### DESCRIPTION OF THE TASK
Please give back each line of the listing, unchanged in every word.

### SOURCE DATA

######

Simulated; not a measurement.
{"formula": "Li4P2O8·4H2O", "space_group": "P2_1/c", "property": "elastic stiffness", "method": {"name": "r²SCAN, from the stresses under strains of about 1% with the atoms relaxed, at 0 K", "program": "dft", "known_error": "In our tests of r²SCAN on semiconductors and insulators without moments, the bulk modulus was typically 6% from the measured one (167 crystals), and the shear modulus 4%, mostly too high (57)."}, "notes": ["The constants are the independent ones, in Voigt's notation, with x along a and y in the plane of a and b.", "The first three moduli are a polycrystal's, as Hill's means of Reuss's and Voigt's bounds, and they give the sound speeds and the Debye temperature. The hydrostatic bulk modulus is a single crystal's, in the limit of zero pressure. The minimum conductivity is Cahill's estimate of what vibrations alone would carry in the same solid fully disordered, at high temperature, and isn't the crystal's.", "An elastically stable crystal can still have unstable vibrations.", "The remaining notes are on the crystal's structure and ground state.", "The gap in r²SCAN is typically 20 to 30% too narrow, by our tests."], "values": {"bulk_modulus_GPa": 41.3, "shear_modulus_GPa": 21.1, "young_modulus_GPa": 54.2, "poisson_ratio": 0.28, "elastically_stable": true, "elastic_constants_GPa": {"C11": 64.8, "C12": 30.4, "C13": 30.8, "C22": 67.2, "C23": 23.0, "C33": 74.5, "C44": 20.0, "C55": 23.9, "C66": 22.8, "C15": 2.7, "C25": 1.2, "C35": 8.7, "C46": -1.4}, "density_g_per_cm3": 1.98, "hydrostatic_bulk_modulus_GPa": 40.9, "bulk_modulus_bounds_GPa": [40.9, 41.7], "shear_modulus_bounds_GPa": [20.8, 21.5], "universal_anisotropy_index": 0.19, "bulk_over_shear_modulus": 1.95, "young_moduli_along_x_y_z_GPa": [44.8, 51.7, 56.2], "linear_compressibilities_along_x_y_z_per_TPa": [7.69, 8.72, 8.04], "longitudinal_sound_speed_km_per_s": 5.92, "transverse_sound_speed_km_per_s": 3.26, "mean_sound_speed_km_per_s": 3.64, "debye_temperature_K": 514, "minimum_lattice_thermal_conductivity_W_per_m_K": 1.6}, "structure": {"cell": {"a": 7.896, "b": 4.956, "c": 13.375, "beta": 112}, "sites": [["Li", "4e", 0.0069, 0.0561, 0.3222], ["Li", "4e", 0.3821, 0.5722, 0.2481], ["H", "4e", 0.2189, 0.0452, 0.5167], ["H", "4e", 0.2902, 0.4026, 0.4081], ["H", "4e", 0.2928, 0.6211, 0.9419], ["H", "4e", 0.483, 0.4889, 0.4187], ["P", "4e", 0.1831, 0.0499, 0.1503], ["O", "4e", 0.0664, 0.5719, 0.7056], ["O", "4e", 0.0958, 0.5482, 0.523], ["O", "4e", 0.1871, 0.1434, 0.6514], ["O", "4e", 0.2388, 0.0514, 0.4491], ["O", "4e", 0.3581, 0.5535, 0.3944], ["O", "4e", 0.3718, 0.5767, 0.6831]], "relaxed_in": "r²SCAN", "starting_structure": "a calculated one from the Materials Project"}, "ground_state": {"method": "r²SCAN", "program": "dft", "energy_above_hull_meV_per_atom": 62, "magnetic_order": "none"}, "run_times": {"this_property": ["r²SCAN relaxation in a fixed cell for the elastic constants, 9 runs (52 atoms, 36 k-points): from 14 s (2 steps) to 38 s (8 steps) on 16 vCPUs (AMD EPYC), summing to 4.7 min."]}}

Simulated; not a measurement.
{"formula": "Rb2PtH2", "space_group": "R-3m", "property": "Bader charges", "method": {"name": "r²SCAN+rVV10, with Bader's analysis of the density", "program": "our DFT code", "known_error": "In our tests on over 100 crystals, our DFT code's and VASP's mean charges of an element differed by 0.01 e in the median, and by about 0.3 e at most, in perchlorates, where our DFT code's match a calculation with all the electrons."}, "notes": ["A Bader charge is not an oxidation state: in a salt it's usually smaller, and in an alloy it also counts how the atoms share the space.", "Our own script averages the atoms' charges, and gives any maximum of the density on a bond between two like atoms of a non-metal or metalloid to those atoms.", "The values leave out spin–orbit coupling.", "The remaining notes are on the crystal's structure and ground state.", "The gap in r²SCAN+rVV10 is typically 20 to 30% too narrow, by our tests.", "With spin–orbit coupling a gap in r²SCAN+rVV10 is usually too narrow, so it needn't be nearer the real one than the gap without."], "caution": "The crystal's structure or ground state is in some doubt; see the notes after the results.", "structure": {"cell": {"a": 5.192, "c": 17.674}, "sites": [["Rb", "6c", 0, 0, 0.2528], ["Pt", "3a", 0, 0, 0], ["H", "6c", 0, 0, 0.0937]], "relaxed_in": "r²SCAN+rVV10", "starting_structure": "a calculated one from the Open Quantum Materials Database"}, "values": {"mean_charges_e": {"Rb": 0.77, "Pt": -0.74, "H": -0.4}, "mean_basin_volumes_Å3": {"Rb": 30.2, "Pt": 38.9, "H": 12.4}}, "ground_state": {"method": "r²SCAN+rVV10", "program": "our DFT code", "energy_above_hull_meV_per_atom": 27, "magnetic_order": "none"}, "notes_on_the_results": {"notes": ["The basins leave out 10% of the cell, where the density is under 0.001 electrons per bohr³.", "The remaining notes are on the crystal's structure and ground state.", "Another structure of this formula, one from Alexandria in space group I4/mmm, lies 18 meV per atom below the crystal."]}, "run_times": {"this_property": ["Our DFT code, r²SCAN+rVV10 single point with Bader charges (5 atoms, 245 k-points): 10 s on 4 vCPUs (Intel Xeon)."]}}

######

### FINAL ANSWER
Simulated; not a measurement.
{"formula": "Li4P2O8·4H2O", "space_group": "P2_1/c", "property": "elastic stiffness", "method": {"name": "r²SCAN, from the stresses under strains of about 1% with the atoms relaxed, at 0 K", "program": "dft", "known_error": "In our tests of r²SCAN on semiconductors and insulators without moments, the bulk modulus was typically 6% from the measured one (167 crystals), and the shear modulus 4%, mostly too high (57)."}, "notes": ["The constants are the independent ones, in Voigt's notation, with x along a and y in the plane of a and b.", "The first three moduli are a polycrystal's, as Hill's means of Reuss's and Voigt's bounds, and they give the sound speeds and the Debye temperature. The hydrostatic bulk modulus is a single crystal's, in the limit of zero pressure. The minimum conductivity is Cahill's estimate of what vibrations alone would carry in the same solid fully disordered, at high temperature, and isn't the crystal's.", "An elastically stable crystal can still have unstable vibrations.", "The remaining notes are on the crystal's structure and ground state.", "The gap in r²SCAN is typically 20 to 30% too narrow, by our tests."], "values": {"bulk_modulus_GPa": 41.3, "shear_modulus_GPa": 21.1, "young_modulus_GPa": 54.2, "poisson_ratio": 0.28, "elastically_stable": true, "elastic_constants_GPa": {"C11": 64.8, "C12": 30.4, "C13": 30.8, "C22": 67.2, "C23": 23.0, "C33": 74.5, "C44": 20.0, "C55": 23.9, "C66": 22.8, "C15": 2.7, "C25": 1.2, "C35": 8.7, "C46": -1.4}, "density_g_per_cm3": 1.98, "hydrostatic_bulk_modulus_GPa": 40.9, "bulk_modulus_bounds_GPa": [40.9, 41.7], "shear_modulus_bounds_GPa": [20.8, 21.5], "universal_anisotropy_index": 0.19, "bulk_over_shear_modulus": 1.95, "young_moduli_along_x_y_z_GPa": [44.8, 51.7, 56.2], "linear_compressibilities_along_x_y_z_per_TPa": [7.69, 8.72, 8.04], "longitudinal_sound_speed_km_per_s": 5.92, "transverse_sound_speed_km_per_s": 3.26, "mean_sound_speed_km_per_s": 3.64, "debye_temperature_K": 514, "minimum_lattice_thermal_conductivity_W_per_m_K": 1.6}, "structure": {"cell": {"a": 7.896, "b": 4.956, "c": 13.375, "beta": 112}, "sites": [["Li", "4e", 0.0069, 0.0561, 0.3222], ["Li", "4e", 0.3821, 0.5722, 0.2481], ["H", "4e", 0.2189, 0.0452, 0.5167], ["H", "4e", 0.2902, 0.4026, 0.4081], ["H", "4e", 0.2928, 0.6211, 0.9419], ["H", "4e", 0.483, 0.4889, 0.4187], ["P", "4e", 0.1831, 0.0499, 0.1503], ["O", "4e", 0.0664, 0.5719, 0.7056], ["O", "4e", 0.0958, 0.5482, 0.523], ["O", "4e", 0.1871, 0.1434, 0.6514], ["O", "4e", 0.2388, 0.0514, 0.4491], ["O", "4e", 0.3581, 0.5535, 0.3944], ["O", "4e", 0.3718, 0.5767, 0.6831]], "relaxed_in": "r²SCAN", "starting_structure": "a calculated one from the Materials Project"}, "ground_state": {"method": "r²SCAN", "program": "dft", "energy_above_hull_meV_per_atom": 62, "magnetic_order": "none"}, "run_times": {"this_property": ["r²SCAN relaxation in a fixed cell for the elastic constants, 9 runs (52 atoms, 36 k-points): from 14 s (2 steps) to 38 s (8 steps) on 16 vCPUs (AMD EPYC), summing to 4.7 min."]}}

Simulated; not a measurement.
{"formula": "Rb2PtH2", "space_group": "R-3m", "property": "Bader charges", "method": {"name": "r²SCAN+rVV10, with Bader's analysis of the density", "program": "our DFT code", "known_error": "In our tests on over 100 crystals, our DFT code's and VASP's mean charges of an element differed by 0.01 e in the median, and by about 0.3 e at most, in perchlorates, where our DFT code's match a calculation with all the electrons."}, "notes": ["A Bader charge is not an oxidation state: in a salt it's usually smaller, and in an alloy it also counts how the atoms share the space.", "Our own script averages the atoms' charges, and gives any maximum of the density on a bond between two like atoms of a non-metal or metalloid to those atoms.", "The values leave out spin–orbit coupling.", "The remaining notes are on the crystal's structure and ground state.", "The gap in r²SCAN+rVV10 is typically 20 to 30% too narrow, by our tests.", "With spin–orbit coupling a gap in r²SCAN+rVV10 is usually too narrow, so it needn't be nearer the real one than the gap without."], "caution": "The crystal's structure or ground state is in some doubt; see the notes after the results.", "structure": {"cell": {"a": 5.192, "c": 17.674}, "sites": [["Rb", "6c", 0, 0, 0.2528], ["Pt", "3a", 0, 0, 0], ["H", "6c", 0, 0, 0.0937]], "relaxed_in": "r²SCAN+rVV10", "starting_structure": "a calculated one from the Open Quantum Materials Database"}, "values": {"mean_charges_e": {"Rb": 0.77, "Pt": -0.74, "H": -0.4}, "mean_basin_volumes_Å3": {"Rb": 30.2, "Pt": 38.9, "H": 12.4}}, "ground_state": {"method": "r²SCAN+rVV10", "program": "our DFT code", "energy_above_hull_meV_per_atom": 27, "magnetic_order": "none"}, "notes_on_the_results": {"notes": ["The basins leave out 10% of the cell, where the density is under 0.001 electrons per bohr³.", "The remaining notes are on the crystal's structure and ground state.", "Another structure of this formula, one from Alexandria in space group I4/mmm, lies 18 meV per atom below the crystal."]}, "run_times": {"this_property": ["Our DFT code, r²SCAN+rVV10 single point with Bader charges (5 atoms, 245 k-points): 10 s on 4 vCPUs (Intel Xeon)."]}}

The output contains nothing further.